# Course objectives

1. Introducing main approaches to define the notions of information and of quantity of information: the combinatorial approach (Hartley information), the probabilistic approach (Shannon entropy) and the algorithmic approach (Kolmogorov complexity).
2. Studying properties of these notions.
3. Applying information theory in different areas: proving upper and lower bounds of the number of operations (in different contexts), coding and information transmission, learning theory.

# Tentative contents

1. Hartley information (the binary logarithm of the number of outcomes).
2. Applying Hartley information to sorting and other problems on the number of comparisons: n log n lower bound for the number of comparisons needed to sort n numbers, lower bounds for the number of comparisons needed to find the fake coin (which is lighter or heavier than genuine ones) among several coins.
3. Informational approach in communication complexity: the rectangle method.
4. Informational analysis in logic of knowledge (the problem of dirty wise men, the problem of two sided cards, the problem of gentlemen's hats).
5. Probability distributions over an alphabet (random variables taking values in a finite set). Uniquely decodable codes and prefix codes of variable length. Expected length of code words.
6. Shannon entropy and its relation to minimal expected length of a prefix code. Shannon-Fano codes.
7. Kraft-McMillan theorem and the lower bound of the expected length of any uniquely decodable code.
8. Real texts, as Markov chains of small order, and an upper bound of the quantity of information in them. Redundancy.
9. Pairs of jointly distributed random variables taking values in finite sets. The inequality for Shannon entropy of a pair of random variables.
10. Conditional Shannon entropy and its properties.
11. Independent random variables and their entropy. The quantity of information in a random variable about another random variable.
12. Bit guessing game in a randomly chosen string. The cost of insider information and Shannon entropy.
13. Information inequalities. Basic inequalities and their consequences (Shannon type inequalities).
14. Two random variables that take the same value with high probability and Fano's inequality.
15. Shannon noiseless coding theorem.
16. Capacity of noisy channels and Shannon's theorem on the block codes for noisy channels.
17. Information transmission in the case when the receiver has some partial information.

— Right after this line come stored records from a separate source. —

Computed values

When the fragmentation of surface-bound SiH3SiH2 into surface-bound SiH3 and SiH2 on the silicon-terminated (10-11) face of MoSi2 in its hexagonal form is calculated with harmonic transition-state theory on rev-vdW-DF2 (remark: this method missed its lab check on barriers; a bond is so stretched that an adsorbate may be little more than its pieces; further bonds break past the saddle), the log10 k_fwd (s⁻¹) at 200 °C is 11.2, the log10 k_fwd (s⁻¹) at 300 °C is 11.7 and the log10 k_fwd (s⁻¹) at 400 °C is 12.1. When interstitial H next to interstitial H in HfZrO4 in Pc (polar orthorhombic phase, Hf and Zr in alternate (001) planes, charge 0, C1 symmetry, local vibrational mode: the 2nd highest of 4, a rattling of H2 mixed with its rotation, which is far from harmonic) is calculated with r2SCAN, the isotope shift of the harmonic frequency on replacing both H atoms of the defect with D is -327.8 cm^-1 and the ν(H)/ν(D) (harmonic, H → D at both defect H atoms) is 1.386. We ran r²SCAN+rVV10//rev-vdW-DF2 on an adlayer of atomic C on Al-terminated θ-CuAl2(001) (1.46 nm² cell) (remark: not checked against measurements; the surface itself rearranges) and found that its E_f per adsorbate at 8.2 nm⁻² (average, referenced to CH4(g) and H2(g)) is 1.94 eV and its E_f per adsorbate at 10.9 nm⁻² (average, referenced to CH4(g) and H2(g)) is 2.03 eV. When a parallel bilayer of GaSe-type AlS on H-MoTe2 in AbA AbbA stacking (atomic planes listed from the bottom, A/B/C for anions, layers strained to share one in-plane unit cell) is calculated with rev-vdW-DF2 (remark: not checked against measurements; sensitive to the choice of valence shells), the energy relative to AbA BccB stacking is 70.16 meV per unit cell and the vdW gap d_vdW (atomic plane to atomic plane) is 3.941 Å. We ran r²SCAN+rVV10 on the removal of one surface atom as Al(g) on initially bare Al(100), after adsorbing 9.4 H per nm² (1.27 nm² cell) (remark: not checked against measurements; an upper bound) and found that its lowest-energy removal cost among the sites examined, any ligands taken off the surface is 4.50 eV. We ran r²SCAN with HSE06 band edges on an interstitial tantalum atom in trigonal yttrium oxyfluoride (Δμi = 0 for all elements, relative to the elemental phases) (remark: a lower state may be missing; an unsure finite-size correction; not checked against measurements) and found that its defect formation energy E^f for a mid-gap Fermi level is 4.17 eV and its energetically most favorable charge state, Fermi level halfway between VBM and CBM is 3 e. When an In atom (bonded to 6 O at 2.06 to 2.28 Å) in a-InGaZnO (In:Ga:Zn = 3:1:2) (no defects, quench #2) is calculated with LAK on r²SCAN geometries (remark: such values missed their lab check, which had only other elements; a learned potential made the glass), the ¹¹⁵In C_Q is 183 MHz. We ran r²SCAN molecular dynamics on one impact of a neutral 14 eV Ar atom on graphite(0001) (incident at 45° from the normal, on a line that passes 1.26 Å from C at the top and 0.43 Å from C at the top, slab at 0 K, depths below the host's highest atom, negative above it) (remark: one trajectory, not a mean) and found that its Ek(slab) after 46.8 fs is 3.29 eV, its Ek(slab) after 59.1 fs is 3.35 eV, its Ek(slab) after 71.3 fs is 3.63 eV, its Ek(slab) after 83.3 fs is 3.66 eV, its Ek(slab) after 95.3 fs is 3.82 eV and its Ek(slab) after 107.3 fs is 2.94 eV. When gaseous CrO2Br (name: bromodioxochromium) is calculated with ωB97M-V//ωB97X-D3(BJ) (remark: not checked against measurements; the double hybrid and the other functionals disagree; spin-contaminated), the vertical ionization potential is 10.95 eV. We ran PBE0-D3(BJ)//ωB97X-D3(BJ) on the gas-phase dissociative electron attachment e⁻ + AuMe(NH3) → Au(NH3)⁻ (as loosely held pieces) + CH3 (remark: not checked against measurements) and found that its 0 K thermochemical limit for the reaction is 1.46 eV. We ran optB88-vdW//r²SCAN+rVV10 on the reaction O-[C3H9Si]* + Ru(acac)3 → O-Ru(acac)2* + [C3H9Si]acac (Ru(acac)3 = tris(acetylacetonato)ruthenium) at a full inhibitor layer of (dimethylamino)trimethylsilane (bound by SiMe3(NMe2) + H* → SiC3H9* + C2H7N; 0.7 per nm²) on SiOCH, modeled as methylated amorphous SiO2 with 2.8 Si-CH3 and 1.4 OH per nm² (1.45 nm² of surface per supercell) (remark: not checked against measurements; one patch of a glass that a learned potential made; the slab may have a lower form) and found that its reaction energy from the separated reactants to the adsorbed products is 0.64 eV and its reaction energy from the separated reactants to the separated products is 1.89 eV. When a single O atom inserted into amorphous Ir45Ta55 (energetically most favourable site in one cell, with tantalum neighbours 2.00, 2.04, 2.06 and 2.10 Å away, ZPVE omitted) is calculated with PBEsol on rescaled r²SCAN geometries (remark: not checked against measurements; a site's energy may be too low, if the glass itself settled; a learned potential made the glass), the dissolution energy per atom from gaseous triplet O2 at the most stable site is -3.45 eV. When Ni on Pd's site in free-standing monolayer PdSe2 (pentagonal) is calculated with HSE06 (remark: a charge is only barely stable), the ground-state charge for electron chemical potential at midgap is 0.00 e, the upper limit of the stable charge-state range is 0.00 e and the lower end of the range of stable charges is -1 e. We ran harmonic transition-state theory on rev-vdW-DF2 on Al–Cl scission in adsorbed Al(N(CH3)2)2Cl yielding surface-bound Al(N(CH3)2)2 and Cl fragments on Al/Ni-terminated NiAl(110) (remark: this method missed its lab check on barriers; the saddle has no imaginary mode on a rigid slab) and found that its log10 k_fwd (s⁻¹) at 200 °C is 5.6, its log10 k_fwd (s⁻¹) at 300 °C is 7.2, its log10 k_fwd (s⁻¹) at 400 °C is 8.3, its 300 °C reverse rate constant per site at unit coverages, log10(k/s⁻¹) is 12.5 and its reactive sticking coefficient at 300 °C (log10) is 0.0. We ran LDA on the polar Pca2₁ phase of Hf0.5Zr0.5O2 with 3.12 cat.% Ca and compensating vacancies on 1.56% of O sites ((111) thin film under +2% epitaxial strain, equal biaxial, one Zr16Hf15CaO63 SQS supercell, single-domain, Cartesian 1 along the longest lattice vector of the polar cell, 3 along +P with fluorite as the zero of polarization) (remark: not checked against measurements) and found that its elastic modulus C44 is 75 GPa, its elastic modulus C55 is 70 GPa and its elastic modulus C66 is 103 GPa. When the aqueous cleavage of the Si-Si bond of SiH2(SiH3)-SiH3 (a cluster model of silicon) by water (helped by H3PO4) (3 further explicit waters, etchant at 1 mol/L, an alternative to the lowest path found, direct path with no adduct) is calculated with LC-ωPBE-D3(BJ)/SMD//B3LYP-D4 (remark: this method missed its lab check), the Δ‡G at 25 °C (greatest increase from the reactants or any preceding local minimum) is 164.7 kJ mol⁻¹.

Computed values

GGA-PBE gives PtAgCuIn (Pmmm) (on the lattice of PtAgCuAl) an average nearest-neighbor distance of 2.665 Å and a mean distance d_avg of the 12 nearest atoms from the In site of 2.764 Å.
GGA-PBEsol predicts that a 2D form of Sn₂SSe₃ (lattice parameters set to Mo₂SSe₃ values) (remark: doubtful) has a N(E) within ~0.2 eV of EF of 0.321 states/eV per atom.
rev-vdW-DF2 predicts that W₃ReS₂Se₆ (P3m1) has a N(E) within ~0.4 eV of EF of 0.252 states/eV per atom.
MACE-MPA-0 (machine-learned potential) predicts that Zr₄CN₃ (Cmmm) has an E_form of -1.58 eV per atom.
PBE+U gives KFeTi₂F₁₁ (C2/m) an a-axis lattice constant of 9.246 Å, a b-axis length of 6.968 Å, a lattice constant c of 7.418 Å and a β angle of the conventional unit cell of 115.0 °.
GGA-PBEsol gives IrPd₂Au₃ (C2/m) (under biaxial strain of -2.4% in the (100) plane) an a-axis lattice constant of 9.560 Å, a b-axis length of 2.728 Å, a lattice constant c of 7.831 Å, a theoretical density of 17.71 g/cm³, an average nearest-neighbor distance of 2.728 Å and a minimum first-shell coordination distance d_min of Au of 2.728 Å.
GGA-PBEsol predicts that In5Sb4Bi (R3m) (+2.4% biaxial strain in the (0001) plane) has an a-axis lattice constant of 4.755 Å, a lattice constant c of 55.85 Å, a theoretical density of 5.785 g/cm³, an average nearest-neighbor distance of 2.844 Å, a minimum first-shell coordination distance d_min of In of 2.830 Å and a d_max from In to its first coordination shell of 2.908 Å.
GGA-PBE gives Cu₇Al₂Ga₂ (P-6m2) (+1% [1-100] uniaxial strain) an a-axis lattice constant of 4.183 Å, a lattice constant c of 10.08 Å, a theoretical density of 6.991 g/cm³, an average nearest-neighbor distance of 2.446 Å, a minimum first-shell coordination distance d_min of Ga of 2.415 Å and a d_max from Ga to its first coordination shell of 2.873 Å.
GGA-PBE gives SnGe₄STe₄ (R3m) (under biaxial strain of +1.5% in the (11-20) plane) (remark: doubtful) a direction-averaged hole mass mh (harmonic mean) of 0.206 mₑ.
GGA-PBE predicts that AuZn₃ (R-3m) has a minimum optical phonon frequency ω_min at the Γ point (imaginary modes negative) of 45.19 cm^-1.
GGA-PBE gives Ba2BiNbO6 (P4/mmm) (on the lattice of Sr2BiNbO6) an average nearest-neighbor distance of 2.244 Å and a mean distance d_avg of the 12 nearest atoms from the Ba site of 3.021 Å.
r2SCAN+D3(BJ) predicts that Zn₄TeSe₃ (P-43m) has a C44 of 40.50 GPa, a VRH Poisson's ratio of 0.299, a polycrystalline P-wave velocity of 4.322 km s⁻¹, a transverse acoustic velocity vT in polycrystalline form of 2.313 km s⁻¹ and a θD^el of 268.2 K.
GGA-PBEsol predicts that CsW₃Cl₉ (P-3) (under biaxial strain of -0.8% in the (0001) plane) (remark: doubtful: the average over energy may be far from the value at the Fermi level itself, and can even change the other way) has a N(E) within ~0.4 eV of EF of 0.414 states/eV per atom.
GGA-PBE gives tantalum pentoxide (Cmmm) an E_form of -2.81 eV per atom. Experimentally, Ta2O5 (phase not stated) has a formation enthalpy of -2090.9 kJ/mol (298 K).
r²SCAN predicts that YGdO₃ (P3m1) has a largest single-site spin moment (m_max) of 6.749 μ_B.
rigid-ion Morse (force field) gives cubic perovskite barium zirconate (under a pressure of 8 GPa, starting symmetry P4mm) an enthalpy with the Pm-3m phase taken as zero of 0.00 meV per atom.
GGA-PBEsol gives Ga₃AlAs₂P₂ (Cm) an E_form of -0.40 eV per atom.
GGA-PBE predicts that body-centered cubic gold (remark: doubtful) has a N(E) within ~0.2 eV of EF of 0.287 states/eV per atom.
LDA predicts that GaAlN₂ (Pm) (remark: doubtful: it includes the strain energy of another functional's geometry) has an E_form of -0.95 eV per atom.
GGA-PBEsol gives Hf₃Ge₂ (P4/mbm) (+2.4% [110] uniaxial strain) an atomic volume of 18.5 Å³ per atom.
PET-OMAD-S (machine-learned potential) predicts that Mg3Zn2CdS3Se3 (P31m) (-1.2% uniaxial strain along [0001]) has an atomic volume of 23.3 Å³ per atom.
GGA-PBE predicts that SrAl₂TiO₆ (P4/mmm) (lattice parameters set to SrAl₂HfO₆ values) has a calculated minimum direct band gap of 0.794 eV.
GGA-PBEsol predicts that Sn₂SeTe (R-3m) has an atomic volume of 29.3 Å³ per atom.
PET-MAD-S 1.6 (machine-learned potential) predicts that zinc-blende GaAs (F-43m) has an isotropic shear modulus μ (Hill approximation) of 40.46 GPa, a Young's modulus (Voigt–Reuss–Hill average) of 99.86 GPa, a C11 of 100.0 GPa, a C12 of 43.87 GPa, a C44 of 51.67 GPa and a VRH Poisson's ratio of 0.234. Experiment gives it a shear modulus of 46.6 GPa, a Young's modulus of 117 GPa, a C11 of 118.1 GPa, a C12 of 53.2 GPa, a C44 of 59.5 GPa (cubic) and a Poisson's ratio of 0.24.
Simulation summary

When cubic diamond (carbon) is calculated with DFT-LDA, the volume per atom is 5.5 Å3/atom. In experiments on it, the volume is 5.67 Å³/atom (diffraction).
We ran PET-OMat-S (machine-learned potential) on trigonal TiSi$_{2}$C$_{3}$ (P3m1) (biaxially strained by -0.75% in the (0001) plane) and found that its volume per atom is 11.3 Å3/atom.
When tetragonal NiPtCu$_{2}$ (I4/mmm) is calculated with EAM (force field), the volume per atom is 11.7 Å3/atom.
We ran r²SCAN on AlB2-type scandium diboride (P6/mmm) and found that its volume per atom is 10.1 Å3/atom. In the lab, it shows a volume of 10.08 Å³/atom (diffraction).
When WC-type niobium nitride (under uniaxial strain of -1% in the [11$\bar{2}$0] direction) is calculated with GGA-PBE, the volume per atom is 10.9 Å3/atom. Measurements on unstrained NbN (P-6m2) find a volume of 10.44 Å³/atom (diffraction).
When KLaS2 (R-3m) is calculated with PET-OMat-S (machine-learned potential), the volume per atom is 29.4 Å3/atom. Experimentally, it has a volume of 28.79 Å³/atom (300 K, diffraction).
We ran r²SCAN on cubic zirconium carbide and found that its volume per atom is 13.1 Å3/atom. Experimentally, it has a volume of 12.98 Å³/atom (298 K, diffraction).
We ran vdW-DF-cx on Rb (Im-3m) and found that its volume per atom is 72.4 Å3/atom. Experimentally, it has a volume of 87.10 Å³/atom (5 K, diffraction).
When trigonal SrGaSnH (P3m1) (biaxially strained by +1.6% in the (0001) plane) is calculated with r²SCAN, the volume per atom is 22.6 Å3/atom. When unstrained SrGaSnH (P3m1) is measured, the volume is 22.59 Å³/atom (diffraction).
We ran PET-OMat-S (machine-learned potential) on trigonal NbMoCN (P3m1) and found that its volume per atom is 10.9 Å3/atom.
When cubic HfPdSi (F$\bar{4}$3m) is calculated with GGA-PBEsol, the volume per atom is 18.0 Å3/atom. Experimentally, HfPdSi (Pnma) has a volume of 16.05 Å³/atom (diffraction).
When tetragonal LaIrSi$_{3}$ (I4mm) is calculated with GGA-PBEsol, the volume per atom is 17.8 Å3/atom. In the lab, LaIrSi3 (I4mm) shows a volume of 17.99 Å³/atom (diffraction).
We ran PBEsol+D3(BJ) on ZB indium phosphide (P = 2 GPa) and found that its volume per atom is 24.4 Å3/atom. Measurements on InP (F-43m) at ambient pressure find a volume of 25.27 Å³/atom (diffraction).
When hexagonal LiIS$_{3}$ (P6$_{3}$) is calculated with SevenNet-0 (machine-learned potential), the volume per atom is 45.1 Å3/atom.
When vanadium aluminum carbide MAX phase (P6$_{3}$/mmc) (P = 12 GPa) is calculated with DFT-LDA, the volume per atom is 10.9 Å3/atom.
When ε-Ti2N (P42/mnm) (+1.6% uniaxial strain along [110]) is calculated with r²SCAN, the volume per atom is 12.4 Å3/atom. Experimentally, unstrained Ti2N (P42/mnm) has a volume of 12.37 Å³/atom (diffraction).
When tetragonal ordered Ga$_{0.5}$Al$_{0.5}$P (P$\bar{4}$m2) (biaxially strained by +3.6% in the (110) plane) is calculated with PET-OMAD-S (machine-learned potential), the volume per atom is 21.0 Å3/atom.
We ran PET-OMAD-S (machine-learned potential) on cubic LuTl$_{3}$ (Pm$\bar{3}$m) and found that its volume per atom is 25.3 Å3/atom. As measured, it has a volume of 25.18 Å³/atom (diffraction).
When LiYS2 (R-3m) is calculated with DFT-LDA, the volume per atom is 19.0 Å3/atom.
When cubic RuRhAgCu (F$\bar{4}$3m) is calculated with r²SCAN (remark: doubtful), the volume per atom is 14.5 Å3/atom.
We ran GGA-PBEsol on antiperovskite Lu$_{3}$InN (Pm$\bar{3}$m) and found that its volume per atom is 19.8 Å3/atom. Measurements on it find a volume of 20.39 Å³/atom (diffraction).
When LaNi2B2C (I4/mmm) is calculated with GGA-PBE, the volume per atom is 11.8 Å3/atom.
We ran GGA-PBEsol on T2-MgAl2C2 (P-3m1) and found that its volume per atom is 11.4 Å3/atom. Experimentally, it has a volume of 11.49 Å³/atom (298 K, diffraction).
We ran WC on antifluorite lithium telluride (P = 4.5 GPa) and found that its volume per atom is 20.1 Å3/atom. Experiment gives Li2Te (Fm-3m) at ambient pressure a volume of 22.93 Å³/atom (diffraction).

DFT results

We ran HSE06 ΔSCF on r2SCAN+rVV10 geometries on an O atom (in C7H9O2Si; bonded to H and Si; accepting an H bond from O) of the adsorbed product of the step O-SiPh(OMe)2* + H2O → O-SiPh(OH)(OMe)* + MeOH (earlier: SiPh(OMe)3 binds at O-H and loses OMe as MeOH) on amorphous SiO₂ surface at a coverage of 4.1 OH per nm² (coverage 0.69 × 10¹⁴ cm⁻²) (remark: not checked against measurements; one small patch, and a learned potential made the glass; the surface is metastable, as it has a lower form; the product may have lower forms) and found that its O 1s BE shift from O with 2 bonded H neighbors in H₂O vapor is -0.83 eV. We ran RPBE ΔSCF on r2SCAN+rVV10 geometries on a surface Rh atom (bonded to 9 Rh, and to 2 C of the adsorbate; 0.2 Å above the adsorbate-free surface's top heavy atom) beside intact adsorbed dicobalt hexacarbonyl tert-butylacetylene on bare Rh(111) slab (coverage 1.01 × 10¹⁴ cm⁻²) (remark: its lab check passed, but had no case like this; at best metastable, as a reacted form is lower) and found that its rhodium 3d5/2 electron binding energy below the Fermi level after calibration against a single experimental peak is 307.14 eV and its Rh 3d5/2 core-level shift with respect to the substrate line is -0.08 eV. We ran HSE06 on Hf on In's site next to interstitial O in InGaZnO4 (space group P2/m) (Ga and Zn ordered in rows, charge 0, spin 1/2, on the In site with 6 O at a mean 2.19 Å, about Cs symmetry, nucleus: Hf with 7 O at 2.08 to 2.19 Å, part of the defect, 2.08 Å from the atom with the most spin) (remark: this charge is never the stable one; the isotropic part lacks core polarization) and found that its ¹⁷⁷Hf A-tensor eigenvalue of smallest magnitude is -27.6 MHz, its hafnium-177 hyperfine interaction tensor eigenvalue with the middle absolute value is -28.2 MHz and its ¹⁷⁷Hf HFC principal value Aii (greatest in magnitude) is -30.7 MHz. We ran PBE0-D3(BJ)//ωB97X-D3(BJ) on the gas-phase ion-pair formation e⁻ + Si(OtBu) → Si⁻ + OtBu⁺ (rearranged) + e⁻ (remark: not checked against measurements) and found that its thermochemical threshold at 0 K is 8.94 eV. When Pca21-phase Hf₀.₅Zr₀.₅O₂ with aluminum on 6.25% of its cation sites, 1.56% of its O sites vacant to compensate and a further 1.56% vacant without compensation (zero stress, single Hf₁₅Zr₁₅Al₂O₆₂ SQS cell, homogeneous polarization switching with polar and spacer layers interchanged) is calculated with PBEsol (remark: not checked against measurements), the ferroelectric switching barrier is 50.9 meV per formula unit, the energy of the switched state relative to the initial state, with the dopant sites unchanged is 36.1 meV per formula unit and the spontaneous polarization Ps (half the switched charge along c) is 49.9 μC/cm². When Ni on Zn's site in wurtzite ZnO (space group P63mc) (charge +1, spin 3/2, about C3v symmetry, nucleus: O with 4 Zn at 1.96 to 2.00 Å, 3.22 Å from the atom with the most spin) is calculated with r2SCAN on HSE06 geometries (remark: in a test radical the isotropic part was over 25% off the all-electron value), the ¹⁷O isotropic hyperfine coupling constant is 0.85 MHz and the anisotropic part b of the ¹⁷O hyperfine interaction (A∥ = a_iso + 2b) is -0.12 MHz. When gaseous Rh(Me-amd)(CO)2⁻ (doublet, anion of: dicarbonyl(N,N'-dimethylacetamidinato)rhodium) is calculated with ωB97X-D3(BJ), the zero point energy (ZPE) is 3.936 eV. We ran RPBE on r2SCAN geometries on Al at an Ir site in a-Ir₄₅Ta₅₅ (site average) (remark: the same calculation in r2SCAN missed its lab check; a learned potential made the glass; only 2 sites gave a value; sites were chosen for an easy hop of the host's atom) and found that its vacancy-assisted diffusion activation energy measured from the Ir self-diffusion value (difference of migration barriers, less the binding to the vacancy) is 0.16 eV. We ran r2SCAN+rVV10 on wurtzite Zn₀.₆₇Mg₀.₃₃O in which Na replaces 4.17% of the cations and 2.08% of the O sites are left vacant for charge compensation (unstressed single-domain crystal, disorder represented by a single Zn₃₀Mg₁₆Na₂O₄₇ quasirandom cell) (remark: this method missed its lab check) and found that its piezoelectric modulus d33 is 18.8 pm/V, its piezoelectric modulus d31 is -8.2 pm/V, its piezoelectric modulus d15 is -11.4 pm/V and its film piezoelectric modulus d33,f under substrate clamping, along c is 9.14 pm/V. When the reaction C6H6N* + H2O → aniline + OH* at a full inhibitor layer of aniline (bound by aniline + OH* → C6H6N* + H2O; 3.6 per nm²) on wurtzite-structure (B4) CoO(0001) with 5.7 bridging OH per nm², standing in for the native oxide of cobalt (in-plane cell area 1.40 nm²) is calculated with optB88-vdW//r2SCAN+rVV10 (remark: r2SCAN+rVV10 missed its lab check on layers' densities and losses; includes a rearrangement of the surface; this method nearly closes the oxide's gap), the surface reaction barrier starting from the adsorbed state is 0.22 eV. We ran ωB97M(2)//PBE0-D3(BJ) on the gas-phase reaction BH2Ph → BH + C6H6 (remark: not checked against measurements) and found that its enthalpy change of the reaction at 298 K is 385.0 kJ/mol. We ran ωB97M-V//ωB97X-D3(BJ) on gaseous Si(SiMe3)F3 (name: trifluoro(trimethylsilyl)silane) and found that its E(cation//cation) − E(cation//neutral) is -1.01 eV. When the reaction TaF₂(OH)(g) + e⁻ → TaF₂(g) + OH⁻(g) is calculated with r2SCAN-D4//ωB97X-D3(BJ) (remark: not checked against measurements; a ground state's spin is unsure), the thermochemical threshold at 0 K is 3.75 eV. We ran r2SCAN on a C dangling bond (backed by three Si) near the interface of nitrided SiO2 on 4H-SiC(11-20) (depth 0.8 Å in 4H-SiC, interface 2) (remark: one site in one model; the same calculation in HSE06 failed its lab check) and found that its 0/-1 trap level above the valence band edge of 4H-SiC is 1.34 eV. When C in an interstitial position (Cᵢ) in monoclinic HfO₂ is calculated with r2SCAN with HSE06 band edges (remark: a lower state may be missing; a charge may not be stable; such peaks were too low in GaN), the PL peak position for radiative hole capture by the +1 charge state is 1.82 eV. When butanethiol adsorbed on hydroxylated hexagonal La₂O₃(0001) (10.0 OH/nm²) (in-plane cell area 1.20 nm²) is calculated with optB88-vdW//r2SCAN+rVV10 (remark: not checked against measurements; includes a rearrangement of the surface; the slab has a lower form; the surface has many forms, and lower ones may exist), the non-dissociative adsorption energy (negative if bound) is -0.86 eV.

Slepyan-Wolf theorem.
18. Shannon entropy and mathematical statistics: information in the data about the model and minimal sufficient statistic.
19. Information compression and universal decompressors. The amount of information in a given text (file) according to Kolmogorov (Kolmogorov complexity).
20. Properties of Kolmogorov complexity: complexity does not exceed the length, complexity does not increase via algorithmic transformations, complexity is not computable, but it is upper semi-computable.
21. The number of words with low complexity, incompressible words.
22. An application of Kolmogorov complexity to one-tape Turing machines: a quadratic lower bound for the number of steps needed to copy a given input string.
23. Conditional Kolmogorov complexity. The complexity of a pair of strings and Kolmogorov-Levin theorem.
24. Similarities between Kolmogorov complexity, Shannon entropy and Hartley information. The relation between Kolmogorov complexity and Shannon entropy: with high probability Kolmogorov complexity of a word consisting of independent randomly chosen symbols is equal to its Shannon entropy.
25. Applications of Kolmogorov complexity in mathematical statistics: separating useful information in the data from accidental noise; algorithmic minimal sufficient statistic.
26. R. Solomonoff's theory on predicting bits of a sequence that is random with respect to an unknown probability distribution; universal predictors.
27. PAC learning and Chervonenkis-Vapnik dimension.